● **PASSAGE FOR REVIEW**
# # #
Q1. Why should the action of a free particle be rotationally invariant?

Q2. Why should the action of a charged particle be invariant under global U(1) phase rotation?

Q3. Why should the action be invariant under time translation?

Q4. Why should the action be invariant under spatial translation?

Under the standard approach each of these invariances is input. Q1 is answered by empirical appeal: the observable world does not depend on the orientation of our laboratory, so our actions had better not either. Q2 is answered by the observation that the overall phase of the wave function is physically inaccessible in the Born rule |ψ|². Q3 is answered by the observation that physics yesterday is the physics of today. Q4 is similar. These justifications are not wrong; they are merely empirical rather than derivational. The McGucken framework is the claim that each of Q1–Q4 admits a derivational answer, obtained by identifying the invariance of the action as a consequence of a geometric invariance of x₄’s expansion.

III.3. Scope of what the inversion explains

The inversion reduces the four invariances Q1–Q4 to a single geometric postulate (Postulate 1). The four invariances no longer require four separate empirical justifications; they follow by proof from temporal uniformity, spatial homogeneity, spherical isotropy (in the kinematic sense of Lemma II.4b), and phase uniformity of x₄’s expansion respectively. The conservation laws then follow by Theorem III.1 without modification.

The inversion does not, by itself, establish that Postulate 1 is correct. That is a substantive question, bearing on the overall success of the Light Time Dimension Theory program. What the present paper shows is: if Postulate 1 is accepted, then the four classical conservation laws acquire a unified geometric derivation whose logical structure is given below.
# # #
● **AIM OF THE EXERCISE**
Decide whether each of these statements agrees with the passage on the invariances of the action, answering yes or no and quoting the deciding words: (a) the justifications given under the standard approach are wrong; (b) the inversion brings the four invariances down to one geometric postulate; (c) the inversion alone proves that Postulate 1 is correct.

● **DATA**
# # #
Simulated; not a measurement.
{"formula": "Co2MnGe", "space_group": "Fm-3m", "property": "magnetic order and moments", "units": {"net spin moment": "μB per formula unit"}, "notes": ["A real order can be non-collinear, or repeat over a longer distance than any of the few arrangements that are calculated.", "A measured moment includes the orbital part, which a calculation without spin–orbit coupling leaves out.", "A ground state's magnetic order is among collinear orders.", "A ground state's net spin moment is of the spins alone.", "A hybrid's magnetic order is among a few collinear orders from r²SCAN's search.", "The starting structure is a calculated one from the Materials Project, with 4 atoms in the primitive cell.", "Each ground state has the lowest of a few collinear magnetic orders, which needn't be the real crystal's.", "A method without structure_from relaxed the crystal itself. Its time sums all of its runs on this crystal, with any search of magnetic orders. A method with structure_from starts from that ground state, whose runs its time leaves out, and so does one with relaxed_again_from, which then relaxes the crystal by its own method. Runs on elements and free atoms, which many crystals share, are mostly left out too. Machines differ, so like runs' times can differ severalfold. K-points are counted before symmetry."], "measured": [{"quantity": "magnetic order", "value": "ferromagnetic", "conditions": "at 5 K, by SQUID magnetometry, on a polycrystal", "source": "Ouardi et al., Physical Review B, 2011"}, {"quantity": "net moment", "value": 4.98, "conditions": "at 5 K, by SQUID magnetometry, on a polycrystal", "source": "Ouardi et al., Physical Review B, 2011"}], "calculated": {"the local density approximation": [{"method": "LDA", "program": "our DFT code", "values": {"magnetic order": "ferromagnetic", "net spin moment": 5.0}, "minus_measured": {"net spin moment": 0.02}, "vCPU_hours": 0.45, "longest_run": "Our DFT code, LDA relaxation (8 atoms, 490 k-points, spin-polarised, 9 steps): 89 s on 4 vCPUs (Intel Xeon)"}], "GGAs": [{"method": "AM05", "program": "VASP 6.6.1", "values": {"magnetic order": "ferromagnetic", "net spin moment": 5.0}, "minus_measured": {"net spin moment": 0.02}}, {"method": "BLYP", "program": "our DFT code", "values": {"magnetic order": "ferromagnetic", "net spin moment": 5.0}, "minus_measured": {"net spin moment": 0.02}, "vCPU_hours": 0.57, "longest_run": "Our DFT code, BLYP relaxation (8 atoms, 392 k-points, spin-polarised, 12 steps): 2.4 min on 4 vCPUs (Intel Xeon)"}, {"method": "PBE", "program": "VASP 6.6.1", "values": {"magnetic order": "ferromagnetic", "net spin moment": 5.0}, "minus_measured": {"net spin moment": 0.02}}, {"method": "PBE", "program": "our DFT code", "values": {"magnetic order": "ferromagnetic", "net spin moment": 5.0}, "minus_measured": {"net spin moment": 0.02}, "vCPU_hours": 0.87, "longest_run": "Our DFT code, PBE relaxation (8 atoms, 392 k-points, spin-polarised, 11 steps): 2.0 min on 4 vCPUs (Intel Xeon)"}, {"method": "PBEsol", "program": "our DFT code", "values": {"magnetic order": "ferromagnetic", "net spin moment": 5.0}, "minus_measured": {"net spin moment": 0.02}, "vCPU_hours": 0.6, "longest_run": "Our DFT code, PBEsol relaxation (8 atoms, 400 k-points, spin-polarised, 10 steps): 97 s on 4 vCPUs (Intel Xeon)"}, {"method": "PBEsol", "program": "VASP 6.6.1", "values": {"magnetic order": "ferromagnetic", "net spin moment": 5.0}, "minus_measured": {"net spin moment": 0.02}}, {"method": "revPBE", "program": "our DFT code", "values": {"magnetic order": "ferromagnetic", "net spin moment": 5.0}, "minus_measured": {"net spin moment": 0.02}, "vCPU_hours": 0.86, "longest_run": "Our DFT code, revPBE relaxation (8 atoms, 392 k-points, spin-polarised, 18 steps): 5.3 min on 4 vCPUs (Intel Xeon)"}, {"method": "RPBE", "program": "our DFT code", "values": {"magnetic order": "ferromagnetic", "net spin moment": 5.0}, "minus_measured": {"net spin moment": 0.02}, "vCPU_hours": 0.58, "longest_run": "Our DFT code, RPBE relaxation (8 atoms, 392 k-points, spin-polarised, 9 steps): 1.8 min on 4 vCPUs (Intel Xeon)"}], "GGAs with dispersion forces": [{"method": "BEEF-vdW", "program": "VASP 6.6.1", "values": {"magnetic order": "ferromagnetic", "net spin moment": 5.01}, "minus_measured": {"net spin moment": 0.03}}, {"method": "optB86b-vdW", "program": "VASP 6.6.1", "values": {"magnetic order": "ferromagnetic", "net spin moment": 5.0}, "minus_measured": {"net spin moment": 0.02}}, {"method": "optB88-vdW", "program": "VASP 6.6.1", "values": {"magnetic order": "ferromagnetic", "net spin moment": 5.0}, "minus_measured": {"net spin moment": 0.02}}, {"method": "PBE+D3", "program": "our DFT code", "values": {"magnetic order": "ferromagnetic", "net spin moment": 5.0}, "minus_measured": {"net spin moment": 0.02}, "vCPU_hours": 0.6, "longest_run": "Our DFT code, PBE+D3 relaxation (8 atoms, 392 k-points, spin-polarised, 4 steps): 54 s on 4 vCPUs (Intel Xeon)"}, {"method": "rev-vdW-DF2", "program": "VASP 6.6.1", "values": {"magnetic order": "ferromagnetic", "net spin moment": 5.0}, "minus_measured": {"net spin moment": 0.02}}, {"method": "revPBE+D3", "program": "our DFT code", "values": {"magnetic order": "ferromagnetic", "net spin moment": 5.0}, "minus_measured": {"net spin moment": 0.02}, "vCPU_hours": 0.65, "longest_run": "Our DFT code, revPBE+D3 relaxation (8 atoms, 392 k-points, spin-polarised, 10 steps): 99 s on 4 vCPUs (Intel Xeon)"}, {"method": "rVV10", "program": "VASP 6.6.1", "values": {"magnetic order": "ferromagnetic", "net spin moment": 5.0}, "minus_measured": {"net spin moment": 0.02}}, {"method": "vdW-DF-cx", "program": "VASP 6.6.1", "values": {"magnetic order": "ferromagnetic", "net spin moment": 5.0}, "minus_measured": {"net spin moment": 0.02}}, {"method": "vdW-DF2", "program": "VASP 6.6.1", "values": {"magnetic order": "ferromagnetic", "net spin moment": 5.0}, "minus_measured": {"net spin moment": 0.02}}, {"method": "vdW-DF3-opt2", "program": "VASP 6.6.1", "values": {"magnetic order": "ferromagnetic", "net spin moment": 5.0}, "minus_measured": {"net spin moment": 0.02}}], "meta-GGAs": [{"method": "LAK", "program": "VASP 6.6.1", "values": {"magnetic order": "ferromagnetic", "net spin moment": 5.24}, "minus_measured": {"net spin moment": 0.26}}, {"method": "MS2", "program": "VASP 6.6.1", "notes": ["In our tests on magnetic metals, MS2's runs in VASP on one structure settled in states up to 0.17 eV per atom apart."], "values": {"magnetic order": "ferromagnetic", "net spin moment": 5.0}, "minus_measured": {"net spin moment": 0.02}}, {"method": "OFR2", "program": "VASP 6.6.1", "values": {"magnetic order": "ferromagnetic", "net spin moment": 5.0}, "minus_measured": {"net spin moment": 0.02}}, {"method": "revTPSS", "program": "VASP 6.6.1", "values": {"magnetic order": "ferromagnetic", "net spin moment": 5.0}, "minus_measured": {"net spin moment": 0.02}}, {"method": "r²SCAN", "program": "our DFT code", "notes": ["In our tests r²SCAN made most magnetic metals' net moments too large, a few by over half. A weak moment can be several times too large, and even a large one may not be real."], "values": {"magnetic order": "ferromagnetic", "net spin moment": 5.02}, "minus_measured": {"net spin moment": 0.04}, "vCPU_hours": 0.81, "H100_GPU_hours": 0.00082, "longest_run": "Our DFT code, r²SCAN single point (8 atoms, 432 k-points, spin-polarised, light settings): 5.5 min on 4 vCPUs (Intel Xeon)"}, {"method": "r²SCAN", "program": "VASP 6.6.1", "notes": ["In our tests r²SCAN made most magnetic metals' net moments too large, a few by over half. A weak moment can be several times too large, and even a large one may not be real."], "caution": "Some of these results are doubtful; see the notes after them.", "values": {"magnetic order": "ferromagnetic", "net spin moment": 5.02}, "minus_measured": {"net spin moment": 0.04}, "notes_on_the_results": {"notes": ["By our own fit to the orders' energies, the couplings compete. So a non-collinear order, which this search leaves out, may be lower."]}}, {"method": "r²SCAN+D3", "program": "our DFT code", "notes": ["In our tests, without D3, r²SCAN made most magnetic metals' net moments too large, a few by over half. A weak moment can be several times too large, and even a large one may not be real."], "values": {"magnetic order": "ferromagnetic", "net spin moment": 5.01}, "minus_measured": {"net spin moment": 0.03}, "vCPU_hours": 0.53, "longest_run": "Our DFT code, r²SCAN+D3 single point (8 atoms, 512 k-points, spin-polarised, light settings): 88 s on 4 vCPUs (AMD EPYC)"}, {"method": "r²SCAN+D4", "program": "our DFT code", "notes": ["In our tests, without D4, r²SCAN made most magnetic metals' net moments too large, a few by over half. A weak moment can be several times too large, and even a large one may not be real."], "values": {"magnetic order": "ferromagnetic", "net spin moment": 5.02}, "minus_measured": {"net spin moment": 0.04}, "vCPU_hours": 0.56, "longest_run": "Our DFT code, r²SCAN+D4 single point (8 atoms, 432 k-points, spin-polarised, light settings): 94 s on 4 vCPUs (AMD EPYC)"}, {"method": "r²SCAN+rVV10", "program": "our DFT code", "notes": ["In our tests, without rVV10, r²SCAN made most magnetic metals' net moments too large, a few by over half. A weak moment can be several times too large, and even a large one may not be real."], "values": {"magnetic order": "ferromagnetic", "net spin moment": 5.01}, "minus_measured": {"net spin moment": 0.03}, "vCPU_hours": 0.44, "longest_run": "Our DFT code, r²SCAN+rVV10 single point (8 atoms, 432 k-points, spin-polarised, light settings): 56 s on 4 vCPUs (AMD EPYC)"}], "hybrid functionals": [{"method": "B3LYP", "program": "our DFT code", "qualified_as": {"magnetic order": "undecided"}, "notes": ["In a magnetic alloy or element, B3LYP has several states of the d orbitals, and one of lower symmetry may lie below this one. In our tests in HSE06 one did in four of eight such metals, by 0.04 to 0.21 eV per atom. Opposed spins can themselves lower the symmetry and reach such a state, so the difference between the two orders may be off by as much."], "values": {"magnetic order": "ferromagnetic", "net spin moment": 5.2}, "minus_measured": {"net spin moment": 0.22}, "vCPU_hours": 14, "longest_run": "Our DFT code, B3LYP relaxation (8 atoms, 256 k-points, spin-polarised, 7 steps): 25 min on 16 vCPUs (Intel Xeon)"}, {"method": "HSE06", "program": "our DFT code", "qualified_as": {"net spin moment": "in its own antiferromagnetic order"}, "notes": ["In a magnetic alloy or element, HSE06 has several states of the d orbitals, and one of lower symmetry may lie below this one. In our tests in HSE06 one did in four of eight such metals, by 0.04 to 0.21 eV per atom. Opposed spins can themselves lower the symmetry and reach such a state, so the difference between the two orders may be off by as much."], "values": {"magnetic order": "antiferromagnetic", "net spin moment": 0.0}, "minus_measured": {"net spin moment": -4.98}, "vCPU_hours": 7.3, "longest_run": "Our DFT code, HSE06 relaxation (8 atoms, 256 k-points, spin-polarised, 8 steps): 10 min on 16 vCPUs (AMD EPYC)"}, {"method": "HSE06+D3", "program": "our DFT code", "qualified_as": {"magnetic order": "undecided"}, "notes": ["In a magnetic alloy or element, HSE06+D3 has several states of the d orbitals, and one of lower symmetry may lie below this one. In our tests in HSE06 one did in four of eight such metals, by 0.04 to 0.21 eV per atom. Opposed spins can themselves lower the symmetry and reach such a state, so the difference between the two orders may be off by as much."], "values": {"magnetic order": "ferromagnetic", "net spin moment": 5.33}, "minus_measured": {"net spin moment": 0.35}, "vCPU_hours": 6.7, "longest_run": "Our DFT code, HSE06+D3 relaxation (8 atoms, 256 k-points, spin-polarised, 5 steps): 8.3 min on 16 vCPUs (AMD EPYC)"}, {"method": "HSEsol", "program": "our DFT code", "qualified_as": {"magnetic order": "undecided"}, "notes": ["In a magnetic alloy or element, HSEsol has several states of the d orbitals, and one of lower symmetry may lie below this one. In our tests in HSE06 one did in four of eight such metals, by 0.04 to 0.21 eV per atom. Opposed spins can themselves lower the symmetry and reach such a state, so the difference between the two orders may be off by as much."], "values": {"magnetic order": "ferromagnetic", "net spin moment": 5.33}, "minus_measured": {"net spin moment": 0.35}, "vCPU_hours": 5.8, "longest_run": "Our DFT code, HSEsol relaxation (8 atoms, 256 k-points, spin-polarised, 4 steps): 6.3 min on 16 vCPUs (AMD EPYC)"}, {"method": "PBE0", "program": "our DFT code", "qualified_as": {"net spin moment": "in its own antiferromagnetic order"}, "notes": ["In a magnetic alloy or element, PBE0 has several states of the d orbitals, and one of lower symmetry may lie below this one. In our tests in HSE06 one did in four of eight such metals, by 0.04 to 0.21 eV per atom. Opposed spins can themselves lower the symmetry and reach such a state, so the difference between the two orders may be off by as much."], "values": {"magnetic order": "antiferromagnetic", "net spin moment": 0.0}, "minus_measured": {"net spin moment": -4.98}, "vCPU_hours": 7.9, "longest_run": "Our DFT code, PBE0 relaxation (8 atoms, 256 k-points, spin-polarised, 6 steps): 12 min on 16 vCPUs (AMD EPYC)"}, {"method": "r²SCAN0", "program": "our DFT code", "qualified_as": {"net spin moment": "in its own antiferromagnetic order"}, "notes": ["In a magnetic alloy or element, r²SCAN0 has several states of the d orbitals, and one of lower symmetry may lie below this one. In our tests in HSE06 one did in four of eight such metals, by 0.04 to 0.21 eV per atom. Opposed spins can themselves lower the symmetry and reach such a state, so the difference between the two orders may be off by as much."], "values": {"magnetic order": "antiferromagnetic", "net spin moment": 0.0}, "minus_measured": {"net spin moment": -4.98}, "vCPU_hours": 13, "longest_run": "Our DFT code, r²SCAN0 relaxation (8 atoms, 256 k-points, spin-polarised, 7 steps): 17 min on 16 vCPUs (AMD EPYC)"}, {"method": "r²SCANh", "program": "our DFT code", "notes": ["In a magnetic alloy or element, r²SCANh has several states of the d orbitals, and one of lower symmetry may lie below this one. In our tests in HSE06 one did in four of eight such metals, by 0.04 to 0.21 eV per atom. Opposed spins can themselves lower the symmetry and reach such a state, so the difference between the two orders may be off by as much."], "values": {"magnetic order": "ferromagnetic", "net spin moment": 5.12}, "minus_measured": {"net spin moment": 0.14}, "vCPU_hours": 5.7, "longest_run": "Our DFT code, r²SCANh relaxation (8 atoms, 256 k-points, spin-polarised, 5 steps): 9.3 min on 16 vCPUs (Intel Xeon)"}]}, "without_a_value": [{"methods": ["SCAN in VASP"], "why": "Our set-up doesn't run it."}, {"methods": ["r²SCAN in ABINIT"], "why": "It gave no result. The electrons settled in another state when the bands were calculated."}, {"methods": ["PBE+U in our DFT code"], "why": "Our set-up doesn't run it: PBE+U's Hubbard U and elements' energies were fitted to oxides, and don't hold in an alloy."}, {"methods": ["r²SCAN-L in VASP"], "why": "Our set-up doesn't run it."}]}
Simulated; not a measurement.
{"formula": "Zr3AlC", "space_group": "Pm-3m", "property": "relaxed structure and formation energy", "method": {"name": "r²SCAN", "program": "dft", "known_error": "On alloys and other crystals with few anions or none in our tests, it missed measured formation enthalpies by 0.05 eV per atom and volumes by 1.5% on average. Its competing phases and elements may have used any of our builds. Put on one zero, their energies agreed within 0.13 meV per atom in nine of ten, but about one magnetic run in fifty ended in another state."}, "notes": ["A learned potential took the relaxation's first steps, and DFT finished it. No distortion of lower symmetry was looked for, except any that an order of spins or orbitals brings, so the crystal may be unstable against one.", "The hull is built from a list of measured and predicted phases of these elements, in the same method. Most of those were relaxed by a learned potential and then loosely by DFT, which in a few left the potential's cell as it was.", "In our tests the cohesive energies of 22 transition metals missed by 0.4 eV per atom on average, and a compound carries its elements' errors in proportion.", "The states at the Fermi level are averaged over about 0.1 eV.", "The formation energy is relative to ω-Zr (lower in r²SCAN than its usual form), fcc Al and graphite."], "structure": {"cell": {"a": 4.518}, "sites": [["Zr", "3c", 0, 0.5, 0.5], ["Al", "1a", 0, 0, 0], ["C", "1b", 0.5, 0.5, 0.5]], "relaxed_in": "r²SCAN", "before_relaxation": {"source": "a calculated one from the Alexandria database", "space_group": "Pm-3m", "cell": {"a": 4.535}, "sites": [["Zr", "3c", 0, 0.5, 0.5], ["Al", "1a", 0, 0, 0], ["C", "1b", 0.5, 0.5, 0.5]]}}, "values": {"formation_energy_eV_per_atom": -0.603, "energy_above_hull_meV_per_atom": 79, "cohesive_energy_eV_per_atom": 6.26, "band_gap_eV": 0.0, "states_at_fermi_level_per_eV_per_atom": 0.41, "unenhanced_sommerfeld_coefficient_mJ_per_K2_per_mol_of_atoms": 0.96, "density_g_per_cm3": 5.63, "volume_Å3_per_atom": 18.45, "magnetic_order": "none", "dimensions_of_bonding": 3, "is_polar": false, "nearest_neighbours_Å": {"Zr–C": 2.26, "Zr–Al": 3.19}, "neighbours": {"Zr": "2 C at 2.26 Å (180° apart), 8 Zr at 3.19 Å and 4 Al at 3.19 Å", "Al": "12 Zr at 3.19 Å [cuboctahedron]", "C": "6 Zr at 2.26 Å [CZr₆ octahedron]"}, "lowest_mixture_of_other_formulas": [{"formula": "Zr3C2", "space_group": "Fddd", "share_of_atoms": 0.5, "formation_energy_eV_per_atom": -0.885, "structure_is_from": "OQMD"}, {"formula": "Zr4Al3", "space_group": "P6/mmm", "share_of_atoms": 0.42, "formation_energy_eV_per_atom": -0.512, "structure_is_from": "the Materials Project"}, {"formula": "Zr3Al", "space_group": "Pm-3m", "share_of_atoms": 0.08, "formation_energy_eV_per_atom": -0.309, "structure_is_from": "the Materials Project"}], "energy_above_that_mixture_meV_per_atom": 79}, "notes_on_the_results": {"notes": ["Another structure of this formula, one from Alexandria in space group Cmcm, lies 77 meV per atom below the crystal. That structure has a formation energy of −0.680 eV per atom and 18.2 Å³ per atom, and is listed with 10 atoms in its primitive cell. On its own mesh of k-points, that structure's gap is zero in r²SCAN.", "The relaxed crystal is itself among the listed phases, one built by analogy with a form of Ti₃AlC.", "No lower state came from starting with parallel spins."]}, "run_times": {"relaxation_and_ground_state": ["The learned potential PET-MAD, first guess at the structure, which DFT may not use (5 atoms): 13 s on 4 vCPUs (AMD EPYC).", "r²SCAN single point, 5 runs (5 atoms): from 3 s (5×5×5 k-mesh, spin-polarised) to 4 s (11×11×11 k-mesh) on 4 vCPUs (AMD EPYC), summing to 17 s.", "r²SCAN relaxation (5 atoms, 500 k-points, 4 steps): 4 s on 4 vCPUs (AMD EPYC).", "r²SCAN single point with band energies (5 atoms, 500 k-points, bands at 118 k-points): 4 s on 4 vCPUs (AMD EPYC).", "Together these used 2.5 vCPU-minutes."]}}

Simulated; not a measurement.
{"formula": "Li2MnFe(BO3)2", "space_group": "Cc", "property": "magnetic ordering temperature, exchange couplings and magnons", "method": {"name": "r²SCAN+U (U = 1.7 eV on Mn and 2.5 eV on Fe) fit to collinear orders' energies, with a classical Monte Carlo", "program": "The DFT code and UppASD 6.0.2", "known_error": "On oxides and fluorides with a U it was mostly too low, and came within a quarter of the measured ordering temperature for 7 of 9 in our first test but only 1 of 11 in a second, where it gave 0.1 to 2 times the measured one, and it was far too high for a ferromagnetic iodide."}, "notes": ["These values belong to the calculated collinear order, which may well not be the real one, and another order would have others.", "The couplings are from the energies of collinear orders, with the relaxed crystal held. 22 runs were made, in cells of up to 48 atoms. The k-meshes have 24 to 42 points.", "The model leaves out anisotropy, which can hold a collinear order against a small gain.", "The Curie–Weiss temperature is much rougher than an ordering temperature, and can have the wrong sign where couplings compete.", "A coupling's neighbours are the number of such pairs that an atom of its first site has, on average.", "With a U the couplings and magnons may still be too strong. Classical spins order too low, which can hide that in the temperature.", "The remaining notes are on the crystal's structure and ground state.", "In our tests on oxides, the gap in r²SCAN with a U missed measured ones by 0.5 eV on average, and was about as often too wide as too narrow.", "r²SCAN+U can choose the wrong magnetic order, or give one to a crystal that really has none."], "caution": "Some of these results are doubtful; see the notes after them.", "structure": {"cell": {"a": 5.184, "b": 8.931, "c": 10.244, "beta": 91.25}, "sites": [["Li", "4a", 0, 0.0049, 0], ["Li", "4a", 0.1759, 0.4888, 0.2472], ["Mn", "4a", 0.0037, 0.333, 0.5296], ["Fe", "4a", 0.1808, 0.1564, 0.2819], ["B", "4a", 0.0074, 0.3314, 0.0396], ["B", "4a", 0.1717, 0.1693, 0.7881], ["O", "4a", 0.0207, 0.0432, 0.8032], ["O", "4a", 0.0594, 0.3029, 0.7496], ["O", "4a", 0.1111, 0.1917, 0.0694], ["O", "4a", 0.1592, 0.4564, 0.0543], ["O", "4a", 0.2533, 0.1564, 0.4971], ["O", "4a", 0.4343, 0.1616, 0.815]], "relaxed_in": "r²SCAN+U (U = 1.7 eV on Mn and 2.5 eV on Fe)", "starting_structure": "a calculated one from the Materials Project"}, "values": {"neel_temperature_K": null, "mean_field_temperature_K": null, "curie_weiss_temperature_K": 7.9, "model_keeps_the_order": false, "magnon_bandwidth_meV": null, "mean_spins_with_what_they_induce_μB": {"Mn": 5.0, "Fe": 4.0}, "chief_couplings": [{"pair": "Mn–Fe", "distance_Å": 3.11, "neighbours": 1, "spins": "parallel", "J_meV": 4.81}, {"pair": "Mn–Fe", "distance_Å": 3.14, "neighbours": 1, "spins": "parallel", "J_meV": 2.72}, {"pair": "Mn–Fe", "distance_Å": 4.17, "neighbours": 1, "spins": "opposed", "J_meV": -0.23}, {"pair": "Mn–Fe", "distance_Å": 5.16, "neighbours": 1, "spins": "parallel", "J_meV": -1.02}, {"pair": "Mn–Fe", "distance_Å": 5.16, "neighbours": 1, "spins": "opposed", "J_meV": -0.26}, {"pair": "Mn–Fe", "distance_Å": 5.24, "neighbours": 1, "spins": "opposed", "J_meV": -0.16}, {"pair": "Mn–Fe", "distance_Å": 5.31, "neighbours": 1, "spins": "opposed", "J_meV": -0.23}, {"pair": "Mn–Mn", "distance_Å": 5.16, "neighbours": 2, "spins": "opposed", "J_meV": -0.96}, {"pair": "Mn–Mn", "distance_Å": 5.16, "neighbours": 2, "spins": "opposed", "J_meV": -0.54}, {"pair": "Mn–Mn", "distance_Å": 5.18, "neighbours": 2, "spins": "parallel", "J_meV": -0.59}, {"pair": "Fe–Fe", "distance_Å": 5.16, "neighbours": 2, "spins": "opposed", "J_meV": -0.86}, {"pair": "Fe–Fe", "distance_Å": 5.18, "neighbours": 2, "spins": "parallel", "J_meV": -0.3}]}, "ground_state": {"method": "r²SCAN+U", "program": "dft", "energy_above_hull_meV_per_atom": 2, "magnetic_order": "antiferromagnetic"}, "notes_on_the_results": {"notes": ["They are fitted to E = −Σ J e·e over pairs of unit vectors, so a positive J favours parallel spins. There are 16 couplings, out to 5.9 Å, which take in those of longer bonds. Of the couplings, 4 are too small to tell from none, and taken as none. The fit misses the energies by 0.12 meV per spin, where those energies span 9.3 meV per spin. So large a misfit could hide weak couplings that matter, so the results are rough.", "All of one atom's couplings add up to: Mn +9.20, Fe +8.51 meV. In such a sum each counts as positive where it favours this order. In the model, parallel spins lie 3.2 meV per spin above this order, with the structure held.", "Cooled in UppASD, the model ends in a spiral or canted state, 0.68 meV per spin below this order. That gain is 13.3% of the cooled state's energy. In that state the Mn–Fe pairs at 5.16 Å that are parallel in this order have a mean cosine of −0.71, and the Mn–Mn pairs at 5.18 Å that are parallel in this order have a mean cosine of −0.50.", "In a classical Monte Carlo (UppASD) the cooled state orders at 19 K, against 39 K in mean field. Since that state isn't the collinear order that was calculated, neither of its temperatures is given as a value.", "With the same couplings, quantum spins that all had one S would have mean-field and Curie–Weiss temperatures (S + 1)/S times as large as these classical ones. But the model's moments differ in size, and if the real spins do too, no such factor holds.", "The remaining notes are on the crystal's structure and ground state.", "The lowest calculated mixture of competing phases rests on the fitted energy of Fe, with which that metal's compounds are usually off by 0.1 eV for each of its atoms, and seldom by over 0.3. Alloys and other metal-rich compounds of Fe are left out in r²SCAN+U, and one of them might lower the mixture."]}, "run_times": {"this_property": ["r²SCAN+U single point, 20 runs (spin-polarised): from 18 s (24 atoms, 42 k-points) to 65 s (48 atoms, 24 k-points) on 16 vCPUs, summing to 13 min.", "r²SCAN+U single point, 2 runs (24 atoms, 42 k-points, spin-polarised): 50 to 51 s each on 4 vCPUs (Intel Xeon).", "UppASD, classical Heisenberg Monte Carlo temperature scan with the model's ground state (8 spins and 48 couplings per cell, supercells of some thousands of spins): 40 s on 16 vCPUs (Intel Xeon).", "Together these used 3.9 vCPU-hours."]}}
# # #
● **OUTPUT FOR THIS TASK**
(a) No: "These justifications are not wrong; they are merely empirical rather than derivational."
(b) Yes: "The inversion reduces the four invariances Q1–Q4 to a single geometric postulate (Postulate 1)."
(c) No: "The inversion does not, by itself, establish that Postulate 1 is correct."